The Death of the Cool

Is it just me, or is it not cool to be a tourist anymore?

Sure, it’s cool to travel.  Travel book sales might be low compared to a decade ago, but travel blogs and apps are exploding, and Facebook seems like a highlight reel of everyone’s exotic vacation photos.  (To which I say, keep ’em coming.)  But it’s a particular kind of travel, it seems.  I’ve been on vacation with more than one person who shuddered at the thought of visiting Big Ben or setting foot in the Louvre.  Too touristy.

The travel book trade seems to bear this out, declining though it may be.  Traditional books like Fodor’s are being passed over in favor of Lonely Planet and Rough Guides.  (Travel publishing consultant Stephen Mesquita’s report on this phenomenon is available here.)  Frommer’s has gone the way of the dinosaurs.  Apps like Indie Guide and Localeur specialize in the kind of out-of-the-way, locals-only travel that people like Anthony Bourdain (whom I love) have made so popular.  Localeur in particular can be positively apologetic when a contributor mentions a museum or landmark that tourists might know.

And hey, I get it.  Iconic landmarks can lose their sense of place when they become so revered as to be essentially decontextualized.  If the tourists have discovered something – food, art, shopping – its quality usually dips as its price goes up.  Been to the Rialto Bridge in Venice?  Then you’ve dodged the waiters-cum-carnival-barkers beckoning throngs of tourists, who always seem to wear those weird money bags and Tevas, which I thought had been cast back into the ’90s where they belong (along with these monstrosities).  Not a Venetian in sight.  It feels a lot like Epcot and not a lot like Italy.  When there’s so little of the local around the iconic monuments, they seem less local too, and some of their luster dims.

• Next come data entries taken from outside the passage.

Machine-learning estimates, not calculations

- HfSiO4 (I41/amd), single Sr atom replacing Si and the La_Hf substitutional defect on neighbouring sites: estimated HSE06 charge-conserving binding energy for La_Hf(-1) + Sr_Si(-2) → La_Hf–Sr_Si(-3) -0.48 eV
- monoclinic HfO2 (P21/c), Lu_Hf-O_i pair: surrogate HSE06 energy lowering upon pairing, Lu_Hf(-1) + O_i(0) → Lu_Hf–O_i(-1) 0.3 eV
- rutile GeO2, C atom occupying an O site next to Ga substituting for Ge: ML-estimated HSE06 association energy for C_O(-2) + Ga_Ge(-1) → C_O–Ga_Ge(-3) -1.08 eV
- beta-Ga2O3, one W atom in place of a host Ga atom with Na substituting for Ga as its nearest neighbour: ML-estimated HSE06 binding energy (positive if they attract) (Na_Ga(-2) + W_Ga(+1) → Na_Ga–W_Ga(-1)) 0.99 eV
- B4 ZnO, one Sc atom in place of a host Zn atom and the Ge-on-Zn substitution on neighbouring sites: ML-estimated HSE06 charge-neutral pair binding energy 0.14 eV
- zincblende gallium arsenide, Te-for-As substitution complexed with vanadium at an interstitial site: ML-predicted HSE06 complex binding energy (> 0 is attractive) for Fermi level at the valence band maximum -0.64 eV
- rhombohedral perovskite LaAlO3, substitutional Cd on the La site adjacent to N substituting for O: surrogate HSE06 charge-conserving binding energy for Cd_La(-1) + N_O(-1) → Cd_La–N_O(-2) 0.03 eV
- HfZrO4 (Pc), La atom occupying a Zr site next to P on the Hf site, an ordered alloy: ML-estimated HSE06 binding energy (positive if they attract) (La_Zr(-1) + P_Hf(+1) → La_Zr–P_Hf(0)) 0.78 eV
- silicon, Pd on Si's site next to interstitial O: surrogate HSE06 binding energy of the complex formed via Pd_Si(0) + O_i(0) → Pd_Si–O_i(0) 0.57 eV
- bulk 2H-MoS2, nearest-neighbour configuration of one La atom in place of a host Mo atom and one Cu atom in an interstitial position: ML-estimated HSE06 energy gain upon La_Mo(-1) + Cu_i(+1) → La_Mo–Cu_i(0) 0.6 eV
- germanium, Zn on Ge's site next to interstitial O: ML-predicted HSE06 complex binding energy with E_F at mid-gap 0.03 eV
- bixbyite In2O3 (Ia-3), Al substituting for In with substitutional Mo on the In site as its nearest neighbour: ML-HSE06 fixed-charge binding energy (q = +2) 0.13 eV
- θ-Al2O3, chlorine interstitial beside sodium at an aluminum site: estimated HSE06 fixed-charge binding energy for Na_Al(0) + Cl_i(+1) → Na_Al–Cl_i(+1) 1.52 eV
- zinc-blende ZnTe, Ca replacing a Zn atom paired with Na in place of one Zn atom: ML-predicted HSE06 binding energy at E_F = mid-gap -0.03 eV
- zinc-blende AlAs (F-43m), Cu at an interstitial site adjacent to Li at a site normally held by Al: ML-estimated HSE06 binding energy (positive if they attract) (Li_Al(-2) + Cu_i(+1) → Li_Al–Cu_i(-1)) 1.21 eV
- 2H-WSe2 (P63/mmc), Se atom occupying a W site paired with a V_Se vacancy: ML-HSE06 binding energy (positive if they attract) (Se_W(0) + v_Se(0) → Se_W–v_Se(0)) 0.61 eV
- zinc-blende ZnS, nearest-neighbor pair of interstitial Be and Na in place of one Zn atom: surrogate HSE06 fixed-charge binding energy (q = +1) 1.38 eV
- 4H-SiC (P63mc), W on the C sublattice and one F atom in an interstitial position side by side: ML-estimated HSE06 fixed-charge binding energy for W_C(+2) + F_i(-1) → W_C–F_i(+1) 1.71 eV
- cubic diamond (C), Si substituting for C and one Cr atom in an interstitial position side by side: estimated HSE06 binding energy (positive if they attract) (between neutral defects) 0.79 eV
- zinc-blende GaP (F-43m), Zn substituting for Ga next to substitutional Ni on the Ga site: estimated HSE06 binding energy of the neutral pair 0.21 eV
- hexagonal GaN, single F atom replacing N as a nearest neighbour of Sn on the Ga sublattice: estimated HSE06 binding energy for all-neutral constituents 1.11 eV
- zinc-blende GaSb (F-43m), complex of the Zr_Ga substitutional defect and the Ga-on-Sb substitution at nearest-neighbour separation: ML-estimated HSE06 binding energy of the neutral pair 1.26 eV
- β-Si3N4, O_N-Zr_Si complex: surrogate HSE06 binding energy, neutral complex from neutral partners 1.13 eV
- orthorhombic Si2N2O, Be on Si's site next to a vacancy of N: surrogate HSE06 binding energy (positive if they attract) (Be_Si(0) + v_N(+1) → Be_Si–v_N(+1)) 3.17 eV
- bixbyite Y2O3, complex of S at an O site and an extra, interstitial Li atom: estimated HSE06 charge-conserving binding energy for S_O(0) + Li_i(+1) → S_O–Li_i(+1) 0.17 eV
- fluorite CeO2, Ag_Ce-Sn_Ce complex: ML-estimated HSE06 pair binding energy (Ag_Ce(-2) + Sn_Ce(0) → Ag_Ce–Sn_Ce(-2)) 0.4 eV
- wurtzite AlN (P63mc), arsenic atom occupying a nitrogen site paired with a manganese interstitial: estimated HSE06 binding energy (positive if they attract) (As_N(+1) + Mn_i(+2) → As_N–Mn_i(+3)) 0.41 eV
- crystalline InGaZnO4, with Ga and Zn ordered in rows, complex of silicon replacing a gallium atom and a zinc vacancy: ML-predicted HSE06 charge-conserving binding energy for Si_Ga(+1) + v_Zn(+1) → Si_Ga–v_Zn(+2) -0.04 eV
- monoclinic ZrO2 (P21/c), S occupying one O site with interstitial F as its nearest neighbour: ML-predicted HSE06 energy lowering upon pairing, S_O(+2) + F_i(-1) → S_O–F_i(+1) 1.8 eV
- wurtzite BeO, single S atom replacing O in the first coordination shell of Nb on the Be sublattice: estimated HSE06 binding energy of the +2 complex 0.75 eV
- zinc-blende SiGe (F-43m), B_Ge substitution next to a Mg atom occupying a Si site, an ordered alloy: ML-HSE06 binding energy (positive if they attract) (B_Ge(-1) + Mg_Si(0) → B_Ge–Mg_Si(-1)) 0.37 eV
- CuAu-type InGaAs2, C on In's site next to W on Ga's site, an ordered alloy: ML-estimated HSE06 charge-neutral pair binding energy 0.04 eV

Iconic landmarks can lose their sense of place when they become so revered as to be essentially decontextualized.

But it is possible to be tragically hip, too cool for your own good, as a tourist.  It’s a matter of proportion and balance.  Do you really see Paris if all you do is visit the top ten tourist attractions, eat in your hotel or a tourist-trap restaurant, and call it a day?  Surely not.  But do you understand it any better if you spend your day boutique-hopping and studiously avoiding the L’Orangerie, Ste-Chapelle, Nôtre Dame and Montmartre? (Henri IV, one of the great builders in the history of the French monarchy, would be pissed.)

My beef with the tragically hip approach to travel and tourism is that it’s so pessimistic.  It’s more about what you wouldn’t be caught dead doing and how you don’t want to be perceived – touristy, clichéd – than celebrating cultural exchange.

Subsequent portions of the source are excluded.